Two of The Sound of Music’s most iconic romance scenes - the “Sixteen Going on Seventeen” profession of young love between the stunning Liesl (Charmian Carr) and almost-Nazi Rolfe (Daniel Truhitte), and the long-awaited first kiss between Maria (Julie Andrews) and Captain Von Trapp (Christopher Plummer) - took place in the Von Trapp family gazebo. But shooting both of those scenes was anything but romantic.
The “Sixteen Going on Seventeen” scene was the very last filmed for The Sound of Music, and it was almost wrecked by gazebo-induced injury.

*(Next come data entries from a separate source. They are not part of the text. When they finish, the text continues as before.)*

Relaxed surfaces of Pb2ZrHfO6 (R3)

Miller indices refer to the conventional cell with roughly a = 5.8 Å, c = 14.5 Å. A slab's termination, or an adsorbate's site, needn't be the most stable one. Unless it was free, the lattice is the bulk crystal's, which may come from another functional.

A (01-12) slab (3 Hf, 18 O, 6 Pb and 3 Zr atoms), relaxed in r2SCAN with the first 10 atoms held:
30
Lattice="5.8623 0 0 0 5.9068 0 0 0 25.4769" pbc="T T F"
O 5.653 0.003 11.661
O 3.137 2.958 11.677
Pb 2.931 0.506 11.924
Pb 0 3.468 11.929
O 1.436 1.679 13.507
O 1.507 4.622 13.503
Zr 0 0.259 13.816
O 4.22 1.475 13.799
Hf 2.931 3.205 13.811
O 4.564 4.414 13.8
Pb 2.741 0.546 7.688
O 2.394 2.853 7.672
Pb 0.185 3.503 7.691
O 0.534 5.814 7.673
O 4.651 1.86 9.406
O 4.165 4.826 9.405
Hf 5.845 0.241 9.591
Zr 2.962 3.202 9.59
O 1.831 1.201 9.845
O 1.091 4.173 9.839
Pb 5.698 3.395 15.79
O 2.83 3.079 15.895
O 0.204 5.881 15.901
Pb 3.021 0.421 16.197
Hf 0.077 0.174 17.831
O 4.416 1.578 17.807
O 4.448 4.571 17.759
O 1.572 1.554 17.939
Zr 2.888 3.192 17.853
O 1.48 4.582 18.177

A (01-12) slab (3 Hf, 18 O, 6 Pb and 3 Zr atoms), relaxed in r2SCAN with the first 10 atoms held:
30
Lattice="5.8623 0 0 0 5.9068 0 0 0 25.9084" pbc="T T F"
O 1.436 1.679 11.664
O 1.507 4.622 11.661
Zr 0 0.259 11.973
O 4.22 1.475 11.956
Hf 2.931 3.205 11.968
O 4.564 4.414 11.958
O 0.206 0.049 13.995
O 2.722 3.001 13.979
Pb 2.931 0.559 14.248
Pb 0 3.504 14.242
O 4.327 1.608 7.725
O 4.458 4.592 7.672
Zr 3.013 3.211 7.937
Hf 5.804 0.243 7.956
O 1.449 1.67 8.019
O 1.465 4.64 8.028
Pb 2.85 0.427 9.677
Pb 0.135 3.377 9.758
O 5.639 0.102 9.876
O 3.134 3.075 9.88
O 4.42 1.717 15.87
O 4.369 4.69 15.86
Hf 0.01 0.346 16.062
Zr 2.919 3.312 16.06
O 1.669 1.509 16.36
O 1.235 4.471 16.372
O 5.312 0.107 18.07
O 3.494 3.065 18.077
Pb 3.13 0.867 18.235
Pb 5.675 3.823 18.26

A (02-21) slab (5 Hf, 30 O, 10 Pb and 5 Zr atoms), relaxed in r2SCAN with the first 17 atoms held:
50
Lattice="5.8623 0 0 -2.9311 9.8287 0 0 0 27.457" pbc="T T F"
Zr 0 9.16 11.774
O 1.507 7.628 12.144
O -0.209 2.664 12.43
Pb 2.931 3.231 12.455
O -1.298 7.566 12.501
Hf 2.931 6.475 13.022
O 1.436 4.963 13.393
Pb 0 0.565 13.707
O 4.22 4.902 13.744
O 0.206 9.825 13.694
Zr 0 3.808 14.274
O 1.507 2.277 14.645
O 2.722 7.141 14.931
O 4.564 2.214 15.002
Pb 0 7.708 14.956
Hf 2.931 1.123 15.523
O -1.495 9.441 15.894
O -0.128 8.706 7.259
Pb 2.62 0.882 8.028
O -1.673 5.873 8.279
Hf -0.131 7.043 8.283
O 1.398 5.898 8.737
O 0.562 0.831 8.831
Zr 2.958 4.686 9.397
O 4.413 3.249 9.702
Pb 2.943 8.723 9.945
O -0.33 7.938 10.016
O 1.571 3.298 10.142
Hf -0.01 2.085 10.403
O 4.302 0.477 10.791
O 3.195 5.4 11.228
Pb 0.026 5.827 11.3
O 1.199 0.371 11.429
Pb 3.059 5.071 16.14
O 0.142 4.384 16.28
O 1.279 9.416 16.397
Zr 2.974 8.265 16.765
O -1.343 6.742 17.024
O 2.552 2.024 17.342
Pb 0.077 2.381 17.321
O 1.771 6.555 17.563
Hf 0.054 5.637 18.154
O 4.209 4.404 18.591
O 2.93 8.788 18.75
Pb 0.535 9.336 18.925
Zr 2.869 3.035 19.041
O 1.084 3.962 18.964
O -0.37 6.886 19.635
Pb 3.289 6.843 19.807
O 3.449 1.508 20.038

A (01-15) slab (5 Hf, 30 O, 10 Pb and 5 Zr atoms), relaxed in r2SCAN with the first 17 atoms held:
50
Lattice="5.8623 0 0 2.9311 9.7484 0 0 0 27.5653" pbc="T T F"
Pb 2.931 4.745 11.702
Zr 2.931 1.038 12.039
O 4.367 2.454 12.365
O 1.289 2.145 12.542
O 2.722 7.069 12.502
Pb 5.862 7.411 12.954
Hf 5.862 3.705 13.292
O 4.438 5.117 13.618
O 1.633 4.803 13.798
O 6.068 9.734 13.778
Pb 5.862 0.339 14.223
Zr 2.931 6.38 14.56
O 4.367 7.796 14.886
O 5.653 2.662 15.023
O 7.151 7.487 15.063
Pb 2.931 3.004 15.475
Hf 5.862 9.046 15.813
O 2.687 1.598 7.238
Pb 2.902 6.796 8.01
Hf 2.909 3.047 8.456
O 1.574 4.493 8.465
Pb 5.543 9.538 8.569
O 4.633 3.983 8.664
O 3.324 8.944 8.839
Zr 5.896 5.345 9.57
O 7.285 6.958 9.69
O 4.227 6.545 9.878
O 2.733 1.841 10.023
Pb 5.798 1.806 10.499
Hf 2.958 8.191 10.76
O 7.514 9.65 11.224
O 6.117 4.49 11.298
O 4.547 9.254 11.393
O 1.495 0.709 16.102
O 2.849 5.36 16.32
Pb 6.232 5.421 16.446
O 4.538 0.32 16.609
Zr 5.889 2.007 17.146
O 1.485 3.362 17.302
O 5.587 7.799 17.395
O 4.37 3.333 17.455
Hf 2.941 4.458 18.497
Pb 8.249 8.79 18.477
O 7.107 5.76 18.719
O 0.375 1.042 18.915
Zr 5.691 7.041 19.192
O 4.059 5.955 19.322
O 2.73 3.112 19.864
O 6.322 8.829 19.896
Pb 2.028 1.197 20.486

A (10-14) slab (4 Hf, 24 O, 8 Pb and 4 Zr atoms), relaxed in r2SCAN with the first 16 atoms held:
40
Lattice="5.8623 0 0 0 8.3221 0 0 0 26.8025" pbc="T T F"
Pb 0 2.424 11.599
Pb 0 6.591 11.59
Hf 2.931 0.147 11.873
Zr 2.931 4.314 11.865
O 2.722 2.156 12.099
O 3.137 6.333 12.097
O 4.438 3.985 13.406
O 1.436 8.149 13.396
O 4.22 0.117 13.603
O 1.633 4.279 13.617
Pb 2.931 2.398 14.544
Pb 2.931 6.554 14.552
Zr 0 0.121 14.819
Hf 0 4.277 14.826
O 0.206 2.14 15.05
O 5.653 6.285 15.052
O 5.225 8.237 7.35
O 4.794 4.35 7.478
Pb 3.779 6.376 7.548
O 2.013 4.577 8.11
Pb 3.348 2.852 8.325
Hf 0.288 4.409 8.964
Zr 0.008 0.267 9.081
O 0.342 2.297 9.207
O 5.536 6.36 9.312
O 4.246 3.883 10.369
O 1.537 8.139 10.465
O 4.509 0.307 10.61
O 1.137 4.418 10.912
O 1.703 8.219 16.185
O 4.38 4.125 16.38
O 1.37 4.284 16.555
O 4.687 0.118 16.789
Zr 2.937 4.228 17.614
Pb 5.718 6.546 17.616
Pb 5.729 1.944 17.69
Hf 2.689 0.053 17.818
O 3.067 2.165 18.12
O 3.165 6.3 18.133
O 0.988 0.101 18.775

In Liesl and Rolfe’s number, Liesl dances around on the gazebo benches as the two perform their song. It looks gorgeous and effortless, but that whimsy almost cost Charmian Carr her ankle. The gazebo’s benches weren’t decorated with any kind of traction-granting material, and on the very first take, Carr executed her first leap and kept on going straight through the plate glass wall of the gazebo and onto the soundstage floor. She wasn’t badly cut, but her right ankle was sprained. She was given a pain injection by the studio doctor who also applied a bandage, added makeup, and wardrobe added stockings to her costume in an attempt to hide it all. Her one ankle is visibly thicker than the other in the film because of this.
Maria and the Captain notably shared a kiss in that same gazebo, at the conclusion of their number “Something Good.” The two had a fit of the giggles every time they sang up close to each other’s faces - the result of a buzzing studio light making fart noises.
Andrews said in an interview,
“Chris and I were standing very close. We were face to face, about an inch away from each other, looking into each others eyes. We were just getting to the point where we would say ‘I love you’ or we’d start kissing… and then those old arc lights would let out a loud ‘raspberry!’ It was like a comment on our scene! Well, Chris and I would start laughing. We couldn’t help it. Then we’d go back to the scene again, and those lights would start groaning at us again! Our giggling got even worse. In fact it got to the point where we couldn’t get through the scene!”
They actually couldn’t get through the scene. In the film’s final cut, the kiss is done in silhouette, which was director Robert Wise’s solution to the laughter problem. In silhouette, nobody would be able to tell that Andrews and Plummer were chuckling underneath what should be a serious, passionate kiss.